4 Replies to “The Church, East and West”

  1. We can only keep praying that those who have turned their backs, will remember what they turned their backs on, and turn again. For those who lead others to turn their backs, we should pray even more.
    Yeah to Chinese Christians, you guys may soon become missionaries here.

  2. Thanks, Bill, for this very helpful assessment. On first reading of the Chinese statistics, I asked myself, ‘How is it possible to come to any approximation of numbers of Christians when the church is largely underground?’

    I’ve taken a look at the Pew Research project on ‘Regional distribution of Christians’ and the ‘estimated 2010 Christian population’ of 67 million (Protestant & Roman Catholic) – of all ages, including children – in China.

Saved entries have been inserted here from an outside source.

DFT results

According to HSE06, interstitial C in beta-Si3N4 in P63/m (charge +1, spin 1/2, about C1 symmetry, nucleus: Si with 4 N at 1.71 to 1.89 Å, 2.74 Å from the atom with the most spin) has an atomic spin population (Voronoi partitioning) of 0.021 electrons, a s-orbital spin population in the atom's PAW sphere of 0.006 electrons, an atomic p spin population ρp (PAW sphere) of 0.007 electrons and a d-orbital spin population in the atom's PAW sphere of 0.003 electrons. At the PBEsol on HSE06 geometries level, the (V_Ge–V_Ge) defect complex in germanium (Ge) (at the measured lattice, charge -3, spin 1/2, about C1 symmetry, nucleus: Ge with 3 Ge at 2.49 to 2.52 Å, with the most spin) (remark: probably depends on the cell's size; sensitive to the k-mesh) shows an atomic spin population (Voronoi partitioning) of 0.078 electrons. According to PBEsol on HSE06 geometries, N_O in rutile tin dioxide (charge +1, spin 1, about Cs symmetry, nucleus: Sn with 6 O at 2.06 to 2.08 Å, 3.6 Å from the atom with the most spin) (remark: this charge is never the stable one) has an atomic spin population (Voronoi partitioning) of -0.001 electrons. At the r²SCAN on HSE06 geometries level, the (B_Si–C_O) defect complex in α-quartz silica in P3221, No. 154 (charge 0, spin 1/2, about C1 symmetry, nucleus: C with 1 O at 1.38 Å, 1 B at 1.55 Å and 1 Si at 1.85 Å, part of the defect and with the most spin) shows an atomic spin population (Voronoi partitioning) of 0.738 electrons. According to HSE06, the (Ge_Si–N_Si) defect complex in silicon (Si) (charge 0, spin 1/2, about C3v symmetry, nucleus: Si with 4 Si at 2.34 to 2.36 Å, 3.84 Å from the atom with the most spin, mean of 6 alike) (remark: sensitive to the k-mesh) has an atomic spin population (Voronoi partitioning) of 0.002 electrons. According to r²SCAN on HSE06 geometries, interstitial H in C in Fd-3m (charge 0, spin 1/2, about D3d symmetry, nucleus: C with 4 C at 1.48 to 1.55 Å, 1.48 Å from the atom with the most spin, mean of 6 alike) has an atomic spin population (Voronoi partitioning) of -0.007 electrons. According to DD-PBE0 on HSE06 geometries, the (O_As–V_Ga) defect complex in gallium arsenide (GaAs) (charge -1, spin 1/2, about Cs symmetry, nucleus: Ga with 4 As at 2.43 to 2.48 Å, 2.43 Å from the atom with the most spin, mean of 2 alike) has an atomic spin population (Voronoi partitioning) of 0.009 electrons. At the HSE06 level, H_i in hafnium oxide (HfO2) in Pca21, No. 29 (charge 0, spin 1/2, about C1 symmetry, nucleus: Hf with 7 O at 2.03 to 2.27 Å, 4.66 Å from the atom with the most spin) (remark: this charge is never the stable one; the electron may be partly the host's own) shows an atomic spin population (Voronoi partitioning) of 0.006 electrons, a s-orbital spin population in the atom's PAW sphere of 0.001 electrons and a d-orbital spin population in the atom's PAW sphere of 0.006 electrons. According to r²SCAN on HSE06 geometries, the (N_i–N_i) defect complex in 4H-silicon carbide (4H polytype, charge -1, spin 1/2, about C1 symmetry, nucleus: C with 4 Si at 1.82 to 1.94 Å, 2.36 Å from the atom with the most spin) (remark: this charge is never the stable one) has an atomic spin population (Voronoi partitioning) of 0.063 electrons. At the DD-PBE0 on HSE06 geometries level, Al_Hf in HZO (HfZrO4) in Pc, No. 7 (polar orthorhombic phase, Hf and Zr in alternate (001) planes, charge +1, spin 1, about C1 symmetry, nucleus: Hf with 7 O at 2.02 to 2.23 Å, 3.73 Å from the atom with the most spin) (remark: a lower, rearranged state exists) shows an atomic spin population (Voronoi partitioning) of -0.017 electrons. At the PBEsol on HSE06 geometries level, V_N in disilicon dinitride oxide (Si2N2O) in Cmc21, No. 36 (charge 0, spin 1/2, about C1 symmetry, nucleus: Si with 1 O at 1.65 Å and 2 N at 1.77 Å, 2.77 Å from the atom with the most spin) (remark: a lower, rearranged state exists; the state is in doubt) shows an atomic spin population (Voronoi partitioning) of 0.124 electrons. According to r²SCAN on HSE06 geometries, H_i in cubic yttrium oxide (charge 0, spin 1/2, about C3 symmetry, nucleus: Y with 6 O at 2.25 to 2.33 Å, 4.43 Å from the atom with the most spin, mean of 3 alike) (remark: this charge is never the stable one) has an atomic spin population (Voronoi partitioning) of 0.001 electrons. At the r²SCAN on HSE06 geometries level, Si on N's site in wurtzite AlN in P63mc (charge +2, spin 3/2, about C3v symmetry, nucleus: Al with 4 N at 1.85 to 1.94 Å and 1 Al at 2.61 Å, 4.6 Å from the atom with the most spin, mean of 3 alike) shows an atomic spin population (Voronoi partitioning) of 0.010 electrons. According to DD-PBE0 on HSE06 geometries, the (V_O–H_i) defect complex in hafnium silicate (HfSiO4) in I41/amd, No. 141 (charge -2, spin 1/2, about C1 symmetry, nucleus: Si with 4 O at 1.58 to 1.64 Å, 3.23 Å from the atom with the most spin) has an atomic spin population (Voronoi partitioning) of 0.005 electrons. According to HSE06, the (F_O–F_i) defect complex in IGZO (InGaZnO4) in P2/m, No. 10 (Ga and Zn ordered in rows, charge +1, spin 1/2, on the O site with 2 Ga and 2 Zn at a mean 1.99 Å, about C1 symmetry, nucleus: F with 1 Ga at 1.83 Å, part of the defect, 4.05 Å from the atom with the most spin) has an atomic spin population (Voronoi partitioning) of 0.001 electrons and an atomic p spin population ρp (PAW sphere) of 0.001 electrons. At the HSE06 level, Cu on Ti's site in rutile TiO2 in P42/mnm (charge -1, spin 1, about D2h symmetry, nucleus: Cu with 6 O at 1.99 Å, part of the defect and with the most spin) shows an atomic spin population (Voronoi partitioning) of 1.094 electrons, a s-orbital spin population in the atom's PAW sphere of -0.006 electrons, an atomic p spin population ρp (PAW sphere) of -0.011 electrons and a d-orbital spin population in the atom's PAW sphere of 1.117 electrons.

{"compound": "reaction Ta(N(CH3)2)3(NH)* → Ta(HN(CH3)2)(N(CH3)2)2N* on N-terminated ε-TaN(10-11)", "method": "rev-vdW-DF2", "remark": "this method missed its lab check", "activation energy from the adsorbed reactant [eV]": 1.34}
{"compound": "CH₃CH* dissociation to CH₂CH* + H* over Si-terminated TiSi(210) (lattice constants b < c < a)", "method": "RPBE//rev-vdW-DF2", "activation energy from the adsorbed reactant [eV]": 0.67}
{"compound": "SiH₃OC(CF₃)(CHC(CF₃)(O))(ads) → SiH₂OC(CF₃)(CHC(CF₃)(O))(ads) + H(ads) on Cu(111)", "method": "harmonic transition-state theory on RPBE//rev-vdW-DF2", "remark": "it probably has a faster way to split", "log10 kb (s⁻¹ per site, unit coverages) at 300 °C": 1.3, "log10 γ at 300 °C, γ = reaction probability per gas-surface collision": -19.5}
{"compound": "SiH* → H* + Si* on Ir(211)", "method": "RPBE//rev-vdW-DF2", "activation energy from the adsorbed reactant [eV]": 0.30}
{"compound": "Al(acac) adsorbed on Al-terminated θ-CuAl2(001)", "system": "acac: acetylacetonate", "method": "r2SCAN+rVV10//rev-vdW-DF2", "remark": "the same calculation in rev-vdW-DF2 missed its lab check; the surface itself rearranges", "ΔEf [Al(s), CH₄(g), H₂O(g), H₂(g) reference] [eV]": 3.68}
{"compound": "SiC", "space_group": "P6₃mc", "system": "copper on the silicon sublattice at the Si core of a basal 30° Shockley partial, 4H polytype, Burgers vector 1/3⟨1-100⟩, line along ⟨11-20⟩, glide plane (0001), core structure: glide set, with its core atoms paired along the line, one defect per 12.3 Å of line", "method": "r²SCAN", "shortest interatomic distance to Cu at the core in charge state 0 [Å]": 1.89, "Löwdin charge on Cu at the dislocation core in charge state 0 [e]": 0.98, "m_Hirshfeld(Cu) at the dislocation core, q = 0 [μB]": 0.34, "core-centre distance of the minimum-energy site, charge 0 [Å]": 0.3, "excess Voronoi volume, in the undecorated dislocation core, of the lowest-energy site for defect charge 0 [%]": 11.6}
{"compound": "single Ru adatom on Ta(110) with Si in a quarter of its top layer", "method": "transition-state theory on r2SCAN+rVV10", "remark": "not checked against measurements; a lower route may have been missed; the added element's arrangement is assumed", "hop frequency per pathway in the easiest direction at 25 °C [s⁻¹]": 1.6e-14, "hop frequency per pathway in the easiest direction at 100 °C [s⁻¹]": 3.3e-09, "hop frequency per pathway in the easiest direction at 250 °C [s⁻¹]": 0.0037, "hop frequency per pathway in the easiest direction at 400 °C [s⁻¹]": 8.3}
{"compound": "a-Si₃N₄ with an areal density of 4.3 per nm² for NH₂ and 4.3 per nm² for NH", "system": "reaction N-H* + Hf(NEtMe)4 → N-Hf(NEtMe)3* + HNEtMe (Hf(NEtMe)4 = tetrakis(ethylmethylamido)hafnium) at a full inhibitor layer of butanal (bound by butanal → C4H8O*; 0.9 per nm²), 1.16 nm² supercell, gas pressure 10 Pa", "method": "transition-state theory on HSE06-D3(BJ)//r2SCAN+rVV10", "remark": "not checked against measurements; crowded by its periodic images; its edge-sharing tetrahedra may be unusually reactive; one patch of a glass that a learned potential made; the slab has a lower form; with estimated vibrations", "Arrhenius Ea of the reaction from the adsorbed state at 250 °C [eV]": 0.55, "log10 of the rate constant from the adsorbed state in s⁻¹ at 250 °C": 5.8}
{"compound": "amorphous In-Ga-Zn-O (In:Ga:Zn = 3:1:2)", "system": "In atom (with a share of the trapped electrons; neighbours O at 2.27, 2.33 and 2.35 Å; nearest metal Zn at 3.32 Å; 1.66 Å from the defect) at an O vacancy (charge 0; the missing O was bonded to 2 In and 1 Ga; nearest metals In at 1.7 Å, In at 2.3 Å, Ga at 2.4 Å, Ga at 3.1 Å and Zn at 3.5 Å)", "method": "HSE06 on r2SCAN geometries", "remark": "such values missed their lab check, which had only other elements; a learned potential made the glass; it may ionize in a larger cell", "QCC C_Q for In-115 [MHz]": 111, "EFG asymmetry parameter η": 0.71}
{"compound": "La_Hf–V_O pair at the 180° (010) DW in polar o-phase Hf₀.₅Zr₀.₅O₂ (Pca2_1)", "system": "tetragonal pattern maintained, in-register polar layers, cation planes alternating along the c axis, defect charge +1, sites (0, 0, 0) and (0.25, -0.25, 0.25) in nonpolar parent coordinates, O site with CN = 3, DW area per defect 53 Å², DW motion keeping each O in its cation tetrahedron", "method": "PBEsol on r2SCAN+rVV10 geometries", "remark": "not checked against measurements; the defect changes its form as the wall passes; a layer can be half reversed, so the wall's places are only nominal; the defect's form is only metastable; the wall slides freely from some places; uncorrected for its images' field, which can attract the wall", "energy barrier for the domain wall to step through the defect in the easier direction [eV]": 0.025, "barrier to the wall stepping through the defect in the less favourable direction [eV]": 1.312}
{"compound": "F on O's site in amorphous In-Ga-Zn oxide (In:Ga:Zn = 1:3:2)", "system": "at an O site originally bonded to Ga at 1.82 Å, Ga at 1.83 Å, Zn at 1.99 Å", "method": "HSE06 (relaxed in HSE06)", "remark": "a learned potential made the glass; not checked against measurements; one site in one model", "V_O filling energy per ½F₂ (charge 0 vacant, +1 occupied, εF at the CBM, negative if energy is released) [eV]": -3.52, "V_O filling energy per ½F₂ (charge +2 vacant, +1 occupied, εF at the CBM, negative if energy is released) [eV]": -5.45}
{"compound": "pair of neutral Cr and Se atoms in vacuum", "system": "energies in the center-of-mass system, collision at zero impact parameter, lowest state found", "method": "scalar-relativistic Hartree-Fock", "remark": "not checked against measurements", "classical turning point at 1000 eV [Å]": 0.548, "classical turning point at 3000 eV [Å]": 0.3844}
{"compound": "an isolated pair of neutral F and K atoms", "system": "lowest electronic state found, relative to the separate atoms", "method": "scalar-relativistic PBE0", "remark": "not checked against measurements", "interatomic potential energy U(r) at r = 1.5 Å [eV]": 0.392, "interatomic potential energy U(r) at r = 1.6 Å [eV]": -1.683, "interatomic potential energy U(r) at r = 1.8 Å [eV]": -3.965}
{"compound": "hexagonal La2O3", "space_group": "P-3m1", "system": "Ni on La's site", "method": "r2SCAN with HSE06 band edges", "remark": "less sure for a partly filled d or f shell; r2SCAN misplaces the host's 4f levels; the host's gap may be too narrow; this method missed its lab check", "transition level ε(2+/0) measured from the VBM [eV]": 1.21, "transition level ε(2+/0) measured down from the CBM [eV]": 4.08, "transition level ε(0/−) measured from the VBM [eV]": 1.90, "transition level ε(0/−) measured down from the CBM [eV]": 3.39, "transition level ε(−/2−) measured from the VBM [eV]": 3.38, "transition level ε(−/2−) measured down from the CBM [eV]": 1.90}
{"compound": "CuAu-I ordered InGaAs2", "space_group": "P-4m2", "system": "S on As's site, In and Ga in alternate (001) planes (the real alloy is mostly random), charge +1, atom: As with 2 Ga at 2.48 Å and 2 In at 2.61 to 2.64 Å, 4.1 Å from the defect", "method": "r²SCAN", "ground-state Bader charge of As [e]": -0.69, "Bader charge difference Δq of As (defective minus pristine crystal) [e]": 0.00}
{"compound": "missing oxygen atom near the interface of o-Hf₀.₅Zr₀.₅O₂(100) on a-SiO₂", "system": "5.0 Å into the amorphous SiO2 from interface 1, total charge 0, reaction: Si-Si + H2 → Si-H + H-Si", "method": "r2SCAN + harmonic transition-state theory", "remark": "one path at one site in one model; may include a change elsewhere in the stack; only H's modes are counted; no tunnelling; not checked against measurements", "H/D KIE for the forward step at 125 °C": 1.6, "H/D KIE for the forward step at 400 °C": 1.8, "kinetic isotope effect on the reverse rate constant, kH/kD, at 125 °C": 2.6, "kinetic isotope effect on the reverse rate constant, kH/kD, at 400 °C": 1.9}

Of this figure, 9 million are RCC and 58 million Protestant.

    I did look at the research methodology for China and the estimates seem to be based on reasonable sociological analysis that Pew Research states has been well received by scholars at scientific meetings.

    However, it is an ‘estimate’ and not a definitive number.

    Spencer

    http://www.pewforum.org/2011/12/19/global-christianity-regions/
    Research methodology: http://www.pewforum.org/files/2011/12/ChristianityAppendixC.pdf

  3. Oh Bill, that was lovely. I shared the article with some prayerful friends. Thanks for giving us a ‘prayer topic’.

  4. In Revelations in the message to the church of Smyrna it clearly states that those of the synagogue of Satan will be killed. It does not say that the true descendants of Israel the man to whom the land was promised will be killed. Possibly just those who adopted the Jude-an religion more for convenience, greed and usury.
    If we look at the world and the imbalance in wealth going mostly to less than 2% of the population we must see that this cannot go on forever while so many are starving and living in abject poverty. Truly there must either be a war or a revolution to rectify it, but as the Bible says Satan will still rear his head once again for a sort while.
    In my view for every million dollars paid to CEO’s we lose at least twenty fairly well paid jobs. Like pyramid selling they are sucking up the wealth from the lower layers in the narcissistic view that they actually deserve it yet pay no recompense for their failures. The banking system operates on a very similar principle and actually brags about their profits that can only come from robbing the poor to feed the rich methodology.
    Putin’s Russia is becoming more of a Christian Nation every day. Couple that to the closer ties with China and we can see that we easily have the army of 200 million which comes from the kings of the east. Not only that but other smaller nations closer to China are voluntarily drifting more into its alignment.
    China itself has improved its transport systems (specifically rail) especially through Tibet and highways are being built across neighboring countries.
    As a last point it must be remembered that that once great river the Euphrates and possibly the Tigris can be dried up any time Turkey Chooses.
    And of course Russia has reclaimed the Crimea so it can guard its port and the naval presence it has in that area.
    Slowly the dots are being joined together. But there are none so blind as those that cannot see its coming.